Assignment:
Please state in a single number how many lines of the entries below include the word "mean".

[Collected data entries]
..........

Trigonal SrAg4AsBi from first principles

SrAg4AsBi was modelled from SrAg4SbBi (R3m; itself made from SrAg4Sb2 by substitution) by replacing Sb by As.

The geometry is from PBEsol (VASP, 450 eV cutoff) under symmetry constraints. Values from the machine-learned potential SevenNet-0 follow a separate relaxation.

Computing times, on virtual CPUs of a shared server
Method | k-points | One run
PBEsol (VASP) | 9×9×9 | 2.4 min on 2 CPUs
SCAN (VASP) | 9×9×9 | 2.3 min on 12 CPUs
SevenNet-0 | n/a | under 1 s on 1 CPU
One run is the wall time to compute the 7-atom cell from scratch, at fixed geometry with those k-points, plus any analysis of its bands, orbitals and charges, which differs between methods.

The density of states is a broadened average over interpolated bands, and can be 20% or more from the value at the Fermi level itself.

data_SrAg4AsBi
_symmetry_space_group_name_H-M 'R3m'
_symmetry_Int_Tables_number 160
_cell_length_a 4.634
_cell_length_b 4.634
_cell_length_c 24.748
_cell_angle_alpha 90
_cell_angle_beta 90
_cell_angle_gamma 120
loop_
_atom_site_label
_atom_site_fract_x
_atom_site_fract_y
_atom_site_fract_z
Sr1 0 0 0.9913
Ag1 0 0 0.8564
Ag2 0 0 0.1472
Ag3 0 0 0.5665
Ag4 0 0 0.444
As1 0 0 0.2547
Bi1 0 0 0.7401

Method | Formation energy (eV/atom) | Volume per atom (Å³) | Density of states at E_F (states/eV per atom)
PBEsol | −0.257 | 21.92 | 0.18
SevenNet-0 | −0.280 | 23.64 | n/a

It has no band gap in PBEsol, and the states at the Fermi level are mainly Ag d, Bi p and Ag p.

At 0 K, SevenNet-0 finds almost no stiffness against one strain.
LiLa2ZnGa2 (P-6m2)

LiLa2ZnGa2 was derived from LiGd2ZnIn2 (P-6m2; itself made from GdZnIn by substitution) by replacing Gd by La, then replacing In by Ga.

How was it computed?
PBE: plane-wave DFT (VASP), gave the structure
MACE-MPA-0: machine-learned potential, relaxed for itself

Computing times, on virtual CPUs of a shared server
Method | k-points | One run
PBE (VASP) | 9×9×5 | 2.7 min on 1 CPU
MACE-MPA-0 | n/a | under 1 s on 1 CPU
One run is the wall time to compute the 6-atom cell from scratch, at fixed geometry with those k-points, plus any analysis of its bands, orbitals and charges, which differs between methods.

A machine-learned potential finds that this structure, once disturbed, distorts and gains at least 36 meV per atom. The density of states is a broadened average over interpolated bands, and can be 20% or more from the value at the Fermi level itself.

Where are the atoms?
data_LiLa2ZnGa2
_symmetry_space_group_name_H-M 'P-6m2'
_symmetry_Int_Tables_number 187
_cell_length_a 4.594
_cell_length_b 4.594
_cell_length_c 7.928
_cell_angle_alpha 90
_cell_angle_beta 90
_cell_angle_gamma 120
loop_
_atom_site_label
_atom_site_fract_x
_atom_site_fract_y
_atom_site_fract_z
Li1 0.3333 0.6667 0
Zn1 0 0 0.5
Ga1 0 0 0
Ga2 0.3333 0.6667 0.5
La1 0.6667 0.3333 0.2508

What does the calculation predict?
Property | Method and value
Formation energy (eV/atom) | PBE gives −0.424, MACE-MPA-0 gives −0.458
Volume per atom (Å³) | PBE gives 24.15, MACE-MPA-0 gives 23.40
Bulk modulus (GPa) | MACE-MPA-0 gives 44
Density of states at E_F (states/eV per atom) | PBE gives 1.23

It has no band gap in PBE, and the states at the Fermi level are mainly La d and Ga p. PBE in the program GPAW has no result, as it didn't converge within the allowed steps.

What is known of its stability?
At 0 K, MACE-MPA-0 finds it unstable, with imaginary vibration at the zone centre (down to 58i cm⁻¹).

Magnetic moments of MnSbPO5 (C2/m)

The starting structure is that of PbBiAsO5 (C2/m), with Pb replaced by Mn, As replaced by P, and Bi replaced by Sb.

VASP relaxed the atoms and the lattice in PBE+U, with PBE PAW potentials (O, P, Mn_pv, Sb), a 520 eV cutoff, Gaussian smearing of 0.05 eV, U = 3.9 eV on Mn d and 5×5×4 k-points along the computed cell's own vectors. r2SCAN was run once at that geometry, with no U, from the same starting spins. The spins are collinear and spin–orbit coupling is left out, so no moment has an orbital part. An atom's moment is the part within a sphere round it, so the atoms' moments needn't add up to the cell's. In a test, such moments on V to Ni lay typically 0.2 to 0.4 μB from measured ordered moments. In a test, a search of spin orders like the one below ended with antiparallel spins for three in four known antiferromagnets, and with parallel ones for seven in eight ferromagnets.

Computing times, on virtual CPUs of a shared Intel Xeon server
Method | k-points | Work | Runs | Total CPU time
PBE+U (VASP) | 5×5×4 | 1 cell of 16 atoms, relaxed | 5 | 53 min
r2SCAN (VASP) | 5×5×4 | 1 cell of 16 atoms, fixed geometry | 1 | 26 min
A total includes any relaxation, mostly from another method's geometry, and further runs for band edges, spin states, other properties or references, whose cells and meshes can differ.

A machine-learned potential finds that the relaxed structure, once disturbed, distorts and gains about 74 meV per atom or more. The PBE+U formation energy is against the pure elements, each relaxed by the same method but with no U on Mn. It includes the fitted corrections of Wang et al. (2021) that the Materials Project uses: −0.687 eV for each O and −1.668 eV for each Mn. In a test on known compounds, such values lay typically 0.05 eV per atom from measured enthalpies, and over 0.18 in one case of ten. It doesn't show whether the crystal is stable against other compounds.

Property | Method and value
Net spin moment of the 16-atom cell | PBE+U gives 0.00 μB, r2SCAN gives 0.00 μB
Formation energy | PBE+U gives −2.265 eV/atom
Volume | PBE+U gives 12.63 Å³ per atom

In PBE+U the state given has antiparallel spins that cancel, and a gap at the computed k-points. Its spins started with sizes of 5 μB on Mn. The crystal was first relaxed from a start with parallel spins, and one other pattern of signs was then tried at that geometry. That lay 3 meV per atom of Mn below the first state, so it was relaxed in its turn and is the one given. The first had parallel spins, with a net moment of 10.00 μB for this cell. So small a difference leaves the true order open. The relaxation kept the symmetry of the atoms and their starting spins. Any distortions of under 0.02 Å were then averaged out.

The crystal is monoclinic (C2/m). Its 16-atom cell in POSCAR format:
MnSbPO5
1.0
6.0633 -2.7109 0.0888
6.0633 2.7109 0.0888
-2.3436 0 6.1112
O P Mn Sb
10 2 2 2
Direct
0.8155 0.8155 0.6348
0.0891 0.5501 0.2152
0.1845 0.1845 0.3652
0.397 0.397 0.5888
0.4499 0.9109 0.7848
0.5501 0.0891 0.2152
0.2417 0.7583 0
0.7583 0.2417 0
0.603 0.603 0.4112
0.9109 0.4499 0.7848
0.3105 0.3105 0.3523
0.6895 0.6895 0.6477
0.6651 0.6651 0.1155
0.3349 0.3349 0.8845
0.9948 0.9948 0.7493
0.0052 0.0052 0.2507

Spin moments in μB, in the same order of atoms:
PBE+U: 0.00 0.00 0.00 −0.01 0.00 0.00 0.00 0.00 0.01 0.00 0.00 0.00 4.67 −4.67 0.00 0.00
r2SCAN: 0.00 0.00 0.00 −0.02 0.00 0.00 0.00 0.00 0.02 0.00 0.00 0.00 4.61 −4.61 0.00 0.00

LaPdGeP (P4/nmm)

This crystal was derived from LaPdGeN (P4/nmm) by replacing N by P.

We optimised the atoms and lattice with plane-wave r2SCAN, keeping the symmetry. We then ran the hybrid HSE06 on the result. For comparison we relaxed it with PBEsol.

Computing times, on virtual CPUs of a shared AMD EPYC server
Method | k-points | One run
r2SCAN | 9×9×4 | 54 s on 1 CPU
PBEsol | 9×9×4 | 41 s on 1 CPU
r2SCAN+D3(BJ)-ATM | 9×9×4 | 30 s on 1 CPU
HSE06 | 7×7×3 | 45 s on 4 CPUs
HSE12s+SOC | 7×7×3 | 2.3 min on 12 CPUs
One run is the wall time to compute the 8-atom cell from scratch, at fixed geometry with those k-points, plus any analysis of its bands, orbitals and charges, which differs between methods.

The formation energy's elemental references include orthorhombic P. The resistivity is only the part that phonons cause in a perfect, ordered crystal, by the Boltzmann equation with harmonic phonons and no thermal expansion. In tests, half of 74 compounds measured 1.1 to 2 times r2SCAN's value, or 1.2 to 2.1 times PBEsol's, in part from their defects. A quarter measured more, carbides often several times as much, and a few about a third less than was computed. The mean over directions is the inverse of the mean conductivity, and is near a polycrystal's value. HSE06 tends to make a metal's bands too wide and its moments too large, so a GGA is often nearer to measurement. The density of states is a broadened average over interpolated bands, and can be 20% or more from the value at the Fermi level itself.

The crystal is tetragonal, P4/nmm (No. 129, origin choice 1), with a = 4.224 Å, c = 9.639 Å. Its sites are P 2c (0, 1/2, 0.376); Ge 2c (0, 1/2, 0.137); Pd 2a (0, 0, 0); La 2c (1/2, 0, 0.314).

At 0 K, r2SCAN finds no imaginary vibration in a supercell of 144 atoms.

Property | Method and value
Formation energy (eV/atom) | r2SCAN gives −1.078, PBEsol gives −0.997
Volume per atom (Å³) | r2SCAN gives 21.50, PBEsol gives 20.69
Resistivity from phonons at 300 K (mean over directions), in μΩ cm | r2SCAN gives 43.4, PBEsol gives 45.4
Bulk modulus (GPa) | PBEsol gives 90
Density of states at E_F (states/eV per atom) | r2SCAN gives 0.43, HSE06 gives 0.34, PBEsol gives 0.49

It has no band gap in r2SCAN. It has none in HSE06 or HSE12s+SOC either.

Crystal record: Sr2CdF6 (Cmce)

Sr2CdF6 was modelled from Sr2CuF6 (Cmce) by replacing Cu by Cd.

Structure relaxed by PBEsol in the program GPAW. Also run on that structure: G0W0@r2SCAN (VASP). Relaxed separately: the machine-learned potential SevenNet-0.

Computing times, on virtual CPUs of a shared Intel Xeon server
Method | k-points | One run
PBEsol (GPAW) | 4×4×4 | 3.4 min on 4 CPUs
r2SCAN (Quantum ESPRESSO) | 4×4×4 | not given
r2SCANh (VASP) | 2×2×2 | not given
HSE06 (VASP) | 2×2×2 | not given
G0W0@r2SCAN (VASP) | 2×2×2 | not given
evGW0@r2SCAN (VASP) | 2×2×2 | not given
SevenNet-0 | n/a | under 1 s on 1 CPU
One run is the wall time to compute the 18-atom cell from scratch, at fixed geometry with those k-points, plus any analysis of its bands, orbitals and charges, which differs between methods.

The G0W0@r2SCAN gap is rough, as its basis and k-mesh aren't fully converged.

The crystal is orthorhombic (Cmce). Its primitive cell in extended XYZ format, in Å:
18
Lattice="8.485 0 2.8243 8.485 0 -2.8243 0 5.6494 0" pbc="T T T"
F 12.728 1.412 1.401
F 4.243 4.237 -1.401
F 12.728 4.237 -1.401
F 4.243 1.412 1.401
F 9.817 1.292 1.536
F 7.153 4.358 -1.536
F 7.153 4.117 1.288
F 9.817 1.533 -1.288
F 9.817 4.358 -1.536
F 7.153 1.292 1.536
F 7.153 1.533 -1.288
F 9.817 4.117 1.288
Cd 0 0 0
Cd 8.485 2.825 0
Sr 5.706 0 0
Sr 11.264 0 0
Sr 2.779 2.825 0
Sr 14.191 2.825 0

At 0 K, SevenNet-0 finds a vibration that is very soft or unstable.

Property | Method and value
Band gap (eV) | PBEsol gives 4.46, G0W0@r2SCAN gives 7.91
Formation energy (eV/atom) | PBEsol gives −3.326
Volume per atom (Å³) | PBEsol gives 15.04, SevenNet-0 gives 16.14
Bulk modulus (GPa) | SevenNet-0 gives 56
Harmonic-mean electron mass (m_e) | PBEsol gives 0.622

In PBEsol the gap is direct; the valence edge is mainly F p. The self-consistent evGW0@r2SCAN in the program VASP gives a band gap of 8.36 eV. TASK in the program GPAW has no result, as it didn't converge within the allowed steps.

Computed properties of ZnCdHgS3 (Cc)

ZnCdHgS3 was modelled from Cd2HgS3 (Cmc21) by replacing 50% of the Cd by Zn in an ordered pattern.

How was it computed?
We optimised the atoms and lattice with plane-wave HSE06 in our DFT code, keeping the symmetry. For comparison we relaxed it with r2SCAN (our DFT code) and r2SCAN+D3(BJ)-ATM+SOC (our DFT code).

Computing times, on virtual CPUs of a shared AMD EPYC server
Method | k-points | One run
HSE06 (our DFT code) | 3×3×3 | 85 s on 2 CPUs
r2SCAN (our DFT code) | 4×4×4 | 89 s on 1 CPU
r2SCAN+D3(BJ)-ATM+SOC (our DFT code) | 4×4×4 | 2.2 min on 2 CPUs
M08-HX (VASP) | 2×2×2 | not given
One run is the wall time to compute the 12-atom cell from scratch, at fixed geometry with those k-points, plus any analysis of its bands, orbitals and charges, which differs between methods. Semilocal runs correct the energies, forces and stresses of HSE06 (our DFT code) for a coarse k-mesh, and a single run's time leaves them out.

The formation energy's elemental references include the S8 molecule. The HSE06 k-mesh is coarse, which can put its gap about 0.05 eV off.

What does the calculation predict?
Property | HSE06 | r2SCAN | r2SCAN+D3(BJ)-ATM+SOC
Band gap (eV) | 1.85 | 1.24 | 1.27
Formation energy (eV/atom) | −0.665 | −0.679 | −0.720
Volume per atom (Å³) | 23.62 | 23.44 | 23.07
Bulk modulus (GPa) | 64 | 65 | n/a
Harmonic-mean electron mass (m_e) | n/a | 0.133 | 0.137

In HSE06 the gap is direct. M08-HX typically makes a semiconductor's gap 2.1 eV too wide. The hybrid M08-HX in the program VASP disagrees on the band gap, giving 4.21 eV. Local-orbital LDA in the program CP2K disagrees on the band gap, giving 0.56 eV.

What is known of its stability?
At 0 K, PBEsol in our DFT code finds no imaginary vibration at the zone centre.

Where are the atoms?
The crystal is monoclinic (Cc). Its primitive cell in extended XYZ format, in Å:
12
Lattice="6.0879 -3.5174 -0.003 6.0879 3.5174 -0.003 -0.0032 0 6.6169" pbc="T T T"
S 6.197 2.272 2.567
S 6.195 -2.272 5.876
S 8.125 1.026 5.669
S 3.934 -1.23 2.553
S 3.932 1.23 5.861
S 8.126 -1.026 2.361
Zn 8.116 1.133 3.304
Zn 8.114 -1.133 6.612
Cd 4.015 -1.197 0.006
Cd 4.014 1.197 3.315
Hg 6.134 2.312 0.002
Hg 6.132 -2.312 3.311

..........

Answer section:
4